• [Task statement] According to the page on the ToAvro expression, into what format does it convert input data?

Skip to content

ToAvro

Overview

The ToAvro expression converts input data into Apache Avro binary format. It serves as a runtime-replaceable wrapper that delegates to the actual Avro serialization implementation at query planning time, supporting both automatic schema inference and explicit schema specification via JSON format.

Syntax

TO_AVRO(column)
TO_AVRO(column, schema_json)
// DataFrame API usage
import org.apache.spark.sql.functions._
df.select(expr("to_avro(column)"))
df.select(expr("to_avro(column, schema_json)"))

Arguments

Argument Type Description
child Expression The input expression/column to convert to Avro format
jsonFormatSchema Expression Optional JSON string representing the Avro schema to use for conversion. Must be a constant string or null

Return Type

Binary data type containing the Avro-encoded representation of the input data.

Supported Data Types

The expression accepts any input data type for the child expression, as the underlying CatalystDataToAvro implementation handles the conversion. The jsonFormatSchema parameter must be:

  • StringType (constant/foldable expressions only)
  • NullType (when schema parameter is omitted)

• [Collected material]
"H -0.070 -3.246 -0.293", "H -0.424 -2.930 1.748", "H -2.948 -1.122 -0.489", "H -1.875 -2.215 -0.062", "H -2.282 -2.635 2.765", "H 0.030 -2.537 3.217"], "intermediate 1": ["F -2.136 -0.533 0.332", "Si -0.337 -0.290 -0.322", "C -0.804 1.531 -0.599", "Si 0.274 2.711 0.376", "C 0.442 2.121 2.155", "Si 1.281 0.441 2.270", "C 2.949 0.538 1.416", "Si 2.682 0.993 -0.389", "C 1.975 2.736 -0.415", "C 1.457 -0.186 -1.152", "C 0.253 -0.856 1.392", "O -0.866 -1.491 -1.464", "O -3.346 -1.331 -2.673", "O -1.721 -3.949 -0.581", "O -4.007 -2.344 -0.003", "H -1.862 1.720 -0.366", "H -0.650 1.770 -1.667", "H -0.323 4.085 0.367", "H -0.560 2.063 2.619", "H 1.026 2.861 2.732", "H 1.455 0.074 3.711", "H 3.453 -0.442 1.492", "H 3.597 1.287 1.904", "H 3.997 0.974 -1.111", "H 1.886 3.095 -1.456", "H 2.649 3.426 0.123", "H 1.338 0.092 -2.218", "H 1.909 -1.198 -1.143", "H 0.903 -1.740 1.260", "H -0.589 -1.155 2.034", "H -0.170 -1.678 -2.111", "H -3.851 -1.676 -1.912", "H -2.427 -1.323 -2.315", "H -1.378 -3.078 -0.906", "H -1.731 -4.518 -1.365", "H -3.347 -1.623 0.169", "H -3.421 -3.107 -0.183"], "saddle 2": ["F 1.245 2.124 0.831", "Si 0.366 0.803 0.278", "C 1.209 0.506 -1.358", "Si 1.862 -1.229 -1.673", "C 2.607 -1.908 -0.087", "Si 1.304 -2.085 1.255", "C -0.061 -3.201 0.640", "Si -0.869 -2.529 -0.932", "C 0.488 -2.360 -2.237", "C -1.679 -0.932 -0.620", "C 0.627 -0.386 1.691", "O -1.117 1.600 0.233", "O -2.033 2.709 2.568", "O -1.815 5.250 1.344", "O -1.286 3.974 -1.124", "H 0.511 0.766 -2.172", "H 2.056 1.213 -1.424", "H 2.926 -1.138 -2.723", "H 3.416 -1.242 0.262", "H 3.059 -2.896 -0.290", "H 1.932 -2.663 2.486", "H -0.829 -3.312 1.427", "H 0.352 -4.207 0.442", "H -1.757 -3.655 -1.430", "H 0.907 -3.357 -2.465", "H 0.049 -1.969 -3.173", "H -2.159 -0.560 -1.548", "H -2.475 -1.049 0.144", "H -0.329 -0.521 2.225", "H 1.325 0.095 2.400", "H -1.646 0.803 -0.108", "H -1.362 2.526 3.243", "H -1.703 2.254 1.754", "H -1.608 4.915 0.444", "H -1.897 4.427 1.873", "H -1.211 3.088 -0.691", "H -0.406 4.146 -1.490"], "the products' complex": ["F -1.505 -1.192 -2.504", "Si -0.514 -0.248 -1.568", "C -1.605 0.471 -0.233", "Si -0.656 1.187 1.235", "C 1.194 1.077 0.922", "Si 1.707 -0.707 0.624", "C 1.339 -1.667 2.195", "Si -0.424 -1.555 2.839", "C -1.015 0.230 2.809", "C -1.579 -2.680 1.885", "C 0.756 -1.412 -0.848", "O -0.262 3.430 -1.912", "O -0.636 1.138 -5.024", "O 0.132 0.878 -2.505", "O 2.751 1.195 -2.612", "H -2.229 1.260 -0.688", "H -2.296 -0.305 0.139", "H -1.056 2.613 1.426", "H 1.735 1.468 1.802", "H 1.472 1.703 0.058", "H 3.171 -0.775 0.339", "H 2.006 -1.266 2.981", "H 1.608 -2.730 2.060", "H -0.433 -2.026 4.259", "H -0.506 0.762 3.634", "H -2.097 0.256 3.031", "H -1.629 -2.415 0.819", "H -2.600 -2.621 2.297", "H 0.260 -2.345 -0.532", "H 1.465 -1.684 -1.649", "H 1.757 1.060 -2.562", "H -0.438 2.059 -5.248", "H -0.349 1.041 -4.067", "H -1.242 -3.728 1.958", "H -0.140 2.456 -2.119", "H 2.983 1.593 -1.761", "H -1.127 3.481 -1.480"]}, "run_times": ["search by a learned potential (OrbMol-v2) plus a model of solvation (37 atoms): 1,224 s on 32 vCPUs (AMD EPYC).", "convergence of saddles, with the descents to their ends, by B3LYP-D4 in C-PCM water, in PySCF, 2 runs (37 atoms): 1,457 to 1,479 s each on 16 vCPUs (AMD EPYC).", "relaxation of the lowest candidates by B3LYP-D4 in C-PCM water, in PySCF, 3 runs (37 atoms): 891 to 1,638 s each on 16 vCPUs (AMD EPYC, Intel Xeon).", "vibrations by B3LYP-D4 in C-PCM water, in PySCF, 6 runs (29 to 37 atoms): 605 to 2,056 s each on 32 vCPUs (AMD EPYC).", "search by a learned potential (OrbMol-v2) plus a model of solvation, 3 runs (11 to 29 atoms): 31 to 298 s each on 16 vCPUs (AMD EPYC).", "relaxation of the lowest candidates by B3LYP-D4 in C-PCM water, in PySCF, 2 runs (26 to 29 atoms): 54 to 300 s each on 8 vCPUs (AMD EPYC).", "vibrations by B3LYP-D4 in C-PCM water, in PySCF (26 atoms): 892 s on 16 vCPUs (Intel Xeon).", "relaxation of the lowest candidates by B3LYP-D4 in C-PCM water, in PySCF, 2 runs (3 to 11 atoms): 17 to 108 s each on 4 vCPUs (AMD EPYC).", "vibrations by B3LYP-D4 in C-PCM water, in PySCF, 2 runs (3 to 11 atoms): 7 to 101 s each on 4 vCPUs (AMD EPYC).", "search by a learned potential (OrbMol-v2) plus a model of solvation (3 atoms): 10 s on 4 vCPUs (AMD EPYC).", "def2-TZVPD single points in PySCF, in four functionals in SMD water, and in ωB97M-V also in C-PCM and a vacuum, 6 runs (29 to 37 atoms): 655 to 1,403 s each on 8 vCPUs (AMD EPYC, Intel Xeon).", "def2-TZVPD single points in PySCF, in four functionals in SMD water, and in ωB97M-V also in C-PCM and a vacuum, 3 runs (3 to 26 atoms): 18 to 842 s each on 4 vCPUs (AMD EPYC)."]}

• [Exercise solution] Apache Avro binary format